Gnucap uses a 4 part Makefile, designed for simultaneous builds on several systems. A true Makefile is built by selecting and catenating the four pieces. A master Makefile switches to a subdirectory and builds a specialized Makefile there.
Make1
The file list. Specific to this program.
Make2
Compiler and system dependencies. Specific to the compiler. In some cases, hardware dependencies are here. There are several provided. Choose the one that matches your system.
Make3
Basic ``make'' targets. Generic.
Make.depend
List of dependencies.

7.1.3  Program flow

It all starts at ``main'', in main.cc. The function ``main'' has a loop that gets input and calls ``CMD::cmdproc'' to dispatch the command.

Batch mode is done in ``process_cmd_line'', by using ``CMD::cmdproc'' to execute the commands ``get'' or ``<'' which is passed to ``CMD::cmdproc'' as text.

The function ``CMD::cmdproc'' dispatches the command to its handler. The handlers are located in the ``CMD'' namespace, and the ``c_'' files.

7.2  Transient analysis

7.2.1  The ``CPOLY'' and ``FPOLY'' classes

Before beginning a discussion of the evaluation and stamp methods, it is necessary to understand the ``CPOLY'' and ``FPOLY'' classes.

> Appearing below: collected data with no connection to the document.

formula & symmetry & system & measured & functional & remark & result \\
\hline
Ta2WTiC4 & I-4m2 & (100) surface, 11.0 Å film & - & HSE06 hybrid DFT & - & D(E) averaged from about 0.2 eV below to about 0.2 eV above EF 0.265 states/eV per atom \\
zinc-blende ScN & F-43m & - & - & HSE06 hybrid DFT & - & median optical transition energy 7.414 eV \\
AlV₃Zn₃ & No. 176 & - & - & BLYP & - & D(E) averaged from about 0.4 eV below to about 0.4 eV above EF 0.685 states/eV per atom \\
AtBa₂FO & No. 12 & neutral Ba vacancy (5-fold site), 30-atom cell, from the pure elements & - & DFT (PBEsol) & - & defect formation energy 8.03 eV \\
GeSiTa₂ & No. 25 & neutral Si vacancy, 32-atom cell & - & r2SCAN meta-GGA & - & D(E) averaged from about 0.4 eV below to about 0.4 eV above EF 0.451 states/eV per atom \\
Co₅Fe₂Ni₃ & No. 156 & Mn substitutional on Fe (next to 3 Co, 6 Fe and 3 Ni), 25% Mn & - & DFT (PBEsol) & - & lattice constant a 2.450 Å; c 19.97 Å; average bond length at the dopant site (12 nearest neighbors) 2.422 Å; relative change in mean atomic volume -0.736 % \\
MoPdPt₆ & No. 123 & - & - & r2SCAN+SOC & - & D(E) averaged from about 0.4 eV below to about 0.4 eV above EF 0.955 states/eV per atom \\
Pb₇Se₃Te₄ & No. 1 & neutral Te vacancy (site 1 of 4), 42-atom cell & - & HSE06 hybrid DFT & - & mean radial shift ⟨Δr⟩ of the defect's first neighbours (negative if inward) -0.146 Å; maximum host-atom displacement 0.383 Å \\
Mn₂O₃Ra & No. 12 & Fe substitutional on Mn, 1 in 12 & - & r2SCAN0 & doubtful & theoretical largest energy gap near the Fermi level 3.177 eV \\
Br₃IK₂ & No. 12 & - & - & WC & doubtful & mh* (harmonic average over directions) 2.779 m_e \\
Hg2Zn2SeTe3 & Pm & neutral Hg vacancy (site 4 of 4), 32-atom cell, from the pure elements & - & SOGGA & doubtful: it includes the strain energy of another functional's geometry & defect formation energy 1.38 eV \\
GaP₃Se₄Y₈ & No. 166 & Cl substitutional on Se (site 2 of 2), 1 in 8 & - & r2SCAN meta-GGA & - & energy of substitution 0.81 eV \\
F₁₀NiPd & No. 2 & - & - & HSE06+D3(BJ) & - & highest spin moment of any atom 0.970 Bohr magnetons \\
In₃S₂Se₂ & No. 12 & (110) face, 7.4 Å film & - & r2SCAN+rVV10 & - & workfunction 5.07 eV \\
Al₃Ni₂V & No. 123 & (110) face, 7.8 Å film & - & optB86b-vdW & - & D(E) averaged from about 0.2 eV below to about 0.2 eV above EF 0.666 states/eV per atom \\
Au₆RhZr₂ & No. 12 & (010) face, 3.8 Å film & - & r2SCAN meta-GGA & - & D(E) averaged from about 0.2 eV below to about 0.2 eV above EF 0.383 states/eV per atom \\
Cu₈InNi₄Sn₃ & No. 107 & - & - & HSE06 hybrid DFT & doubtful: it relaxed to a cell whose proportions differ from the given one's by over 8% & D(E) averaged from about 0.4 eV below to about 0.4 eV above EF 0.295 states/eV per atom \\
Au₂Sb & No. 194 & (112̄0) face, 4.2 Å film & - & HSE06 hybrid DFT & doubtful: it includes the strain energy of another functional's geometry & surface energy σ 0.37 J/m² \\
elemental iron & No. 225 & - & Fe (Im-3m): volume = 11.78 Å³/atom (298 K, diffraction) & DFT (PBEsol) & doubtful & volume per atom 9.8 Å³ per atom \\
Ba2CaTeO6 & - & (110) film, about 12 Å thick, with Se for the outermost O & - & SCAN+rVV10 & - & theoretical Eg (direct) 1.425 eV \\
dirhodium trioxide & No. 60 & Se substitutional on O (site 1 of 2), 1 in 24 & undoped Rh2O3 (I, R-3c): band gap = 1.4 eV & HSE06 hybrid DFT & - & theoretical largest energy gap near the Fermi level 2.173 eV; theoretical occupied-unoccupied gap 2.173 eV \\
CuRh₂Zr & No. 225 & neutral Cu vacancy, 32-atom cell, from the pure elements & - & HSE06 hybrid DFT & doubtful: it includes the strain energy of another functional's geometry & defect formation energy 1.65 eV \\
As₂MnNiSr & No. 119 & (100) face, 8.0 Å film & - & r2SCAN meta-GGA & doubtful: it includes the strain energy of another functional's geometry & surface energy σ 1.05 J/m² \\
CuPY & No. 187 & - & - & PET-OMat-S (machine-learned potential) & - & bulk modulus B 104 GPa \\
As measured, Cr2NiO4 (Fd-3m) has a saturation moment per atom of 0.0457 μB (spinel). When Cr2NiO4 [Fd-3m, No. 227] is calculated with PBE+U (remark: in its own antiferromagnetic order), the net moment is 0.00 μB/atom.

As measured, MnB2 (P6/mmm) has a saturation moment per atom of 0.0633 μB (AlB2 type). We ran BLYP on AlB2-type MnB2 [P6/mmm] (remark: in its own antiferromagnetic order) and found that its net moment is 0.00 μB/atom.

Measurements on Mg2EuSb2 (P-3m1) find a saturation moment per atom of 1.4 μB (trigonal CaAl2Si2-type, single crystal, in a saturating field, 1.8 K, isothermal magnetization up to 5.5 T). We ran r2SCAN+D4 on Mg2EuSb2 [P-3m1, No. 164] (remark: in its own antiferromagnetic order) and found that its net moment is 0.00 μB/atom.

We ran r2SCANh on Cu2CoSnS4 [I-42m] (remark: in its own antiferromagnetic order) and found that its net moment is 0.00 μB/atom.

We ran vdW-DF3-opt2 on helvine (Mn4Be3Si3O12S) (remark: in its own antiferromagnetic order) and found that its net moment is 0.00 μB/atom.

As measured, Fe5Tb3O12 (Ia-3d) has a saturation moment per atom of 0.91 μB (garnet). When TbIG (Fe5Tb3O12) is calculated with AM05 (remark: 4f moments left out), the net moment is 0.25 μB/atom.

When Mn2ZnO4 [I41/amd, No. 141] is calculated with PBE0 (remark: in its own antiferromagnetic order), the net moment is 0.00 μB/atom.

We ran r2SCAN+D4 on FeB-type LaSi [Pnma, No. 62] and found that its net moment is 0.22 μB/atom.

These classes represent polynomials. At present, only the first order versions are used, but consider that they could be extended to any order.

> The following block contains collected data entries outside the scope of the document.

Calculated properties

r2SCAN+rVV10 gives orthorhombic Ca₂Ge(001) with a hexagonal LiO(10-10) overlayer an ideal work of separation of 2.13 J m⁻², a minimum interfacial distance of 1.93 Å and an interfacial dipole shift of -0.33 eV.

Computed values

Task: estimate the SG4 result for AgHf2LiSc2Se8 in Imm2.
Answer: mean electron effective mass 0.35 m_e

Q: What does DFT (PBEsol) give for ordered Zn0.25Cd0.75O2 in R-3 (remark: doubtful)?
A: The mean electron effective mass is 1.41 m_e.

Q: What does rev-vdW-DF2 give for diphosphorus trisulfide in Pnma?
A: The mean electron effective mass is 0.34 m_e.

Q: What does rev-vdW-DF2 give for Br2I2Zr in C2/c (remark: doubtful)?
A: The mean electron effective mass is 2.23 m_e.

Task: estimate the DFT (PBEsol) result for sodium zinc tin sulfide (Na2ZnSnS4) in I-42m.
Answer: mean electron effective mass 0.25 m_e

Task: estimate the rVV10 result for a sheet of Re2STe3 in P-1 (2 layers).
Answer: mean electron effective mass 1.50 m_e

Task: estimate the GAM result for potassium lead tungsten oxide (K2PbW2O8) in R-3m.
Answer: mean electron effective mass 1.73 m_e

Q: What does rev-vdW-DF2 give for strontium calcium sulfide (SrCa5S6) in C2/m (remark: doubtful)?
A: The mean electron effective mass is 0.41 m_e.

Task: estimate the r2SCAN+rVV10 result for La2Hf2O5Se2 in I4/mmm.
Answer: mean electron effective mass 0.59 m_e

Q: What does DFT (PBEsol) give for P2Pb3Se6 in P-3?
A: The mean electron effective mass is 0.38 m_e.

Task: estimate the r2SCAN+D3(BJ) result for magnesium yttrium copper phosphide (MgYCuP2) in P3m1.
Answer: mean electron effective mass 0.48 m_e

Q: What does hybrid DFT (HSE06) give for HNaSb2Sr3 in Immm?
A: The mean electron effective mass is 0.63 m_e.

Q: What does rVV10 give for a sheet of AgCNO in P2_1/m (1 layer)?
A: The mean electron effective mass is 0.60 m_e.

Q: What does DFT (r2SCAN) give for calcium yttrium silver sulfide (CaYAgS3) in P2_1/m?
A: The mean electron effective mass is 0.55 m_e.

Q: What does DFT (PBEsol) give for barium palladium platinum sulfide (Ba2PdPtS12) in P-1?
A: The mean electron effective mass is 0.98 m_e.

Q: What does DFT (r2SCAN) give for BaSrBiAt in R3m?
A: The mean electron effective mass is 0.18 m_e.

Task: estimate the revTPSS result for As2Ba3Be3H3P in R3.
Answer: mean electron effective mass 0.92 m_e

Task: estimate the rVV10 result for aluminum selenide (Al2Se5) in C2/m.
Answer: mean electron effective mass 0.23 m_e

Task: estimate the GLLB-SC result for Hf2ZrS2Se4 in C2/m (remark: doubtful).
Answer: mean electron effective mass 0.55 m_e

Q: What does DFT (r2SCAN) give for AlGeP in P3m1?
A: The mean electron effective mass is 0.35 m_e.

Q: What does HSE06+D3 give for a sheet of lithium thallium chloride (LiTlCl4) in C2/m (3 layers)?
A: The mean electron effective mass is 0.50 m_e.

Q: What does HSE06+D3(BJ) give for a sheet of ScSe3Si in R-3 (1 layer)?
A: The mean electron effective mass is 0.49 m_e.

Task: estimate the DFT (LDA) result for magnesium hafnium titanium nitride (Mg3HfTi2N6) in C2/m (remark: doubtful).
Answer: mean electron effective mass 0.40 m_e

Task: estimate the DFT (PBEsol) result for cesium copper cadmium sulfide (CsCuCdS2) in Cmme.
Answer: mean electron effective mass 0.36 m_e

Computed values

With r2SCAN+rVV10 shifted to the HSE06 gap, we obtain for C₉H₈INO₂S (P1̄) an onset of direct absorption at 1 per μm of 3.76 eV, a calculated onset above band gap of 0.18 eV, an onset of direct absorption at 10 per μm of 3.77 eV, a direct absorption at 589 nm of 0.00 per μm and an efficiency of an ideal solar cell 0.5 μm thick by direct absorption of 0.4 %.

Calculations on MgMn₂P₂O₈ (Amm2) with r2SCAN+U shifted to the HSE06 gap yield an onset of direct absorption at 1 per μm of 5.72 eV, a calculated onset above band gap of 1.01 eV, an onset of direct absorption at 10 per μm of 7.23 eV, a direct absorption at 589 nm of 0.00 per μm and an efficiency of an ideal solar cell 0.5 μm thick by direct absorption of 0.0 %.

When evaluating a function f(x), there are several possible representations for the result. The ``CPOLY'' and ``FPOLY'' represent two of them.

The ``CPOLY'' classes represent the result in a traditional polynomial form. Consider a series of terms, c0, c1, c2, ... These represent the coefficients of a Taylor series of the function expanded about 0. (Maclauran series). Thus f(x) = c0 + c1 x + c2 x2 + c3 x3 + ... In most cases, only the c0 and c1 terms are used, hence the ``CPOLY1'' class. The series is truncated, so it is exact only at one point. The value ``x'' in the ``CPOLY'' class is the point at which the truncated series is exact, so it is not truly a series expanded about 0.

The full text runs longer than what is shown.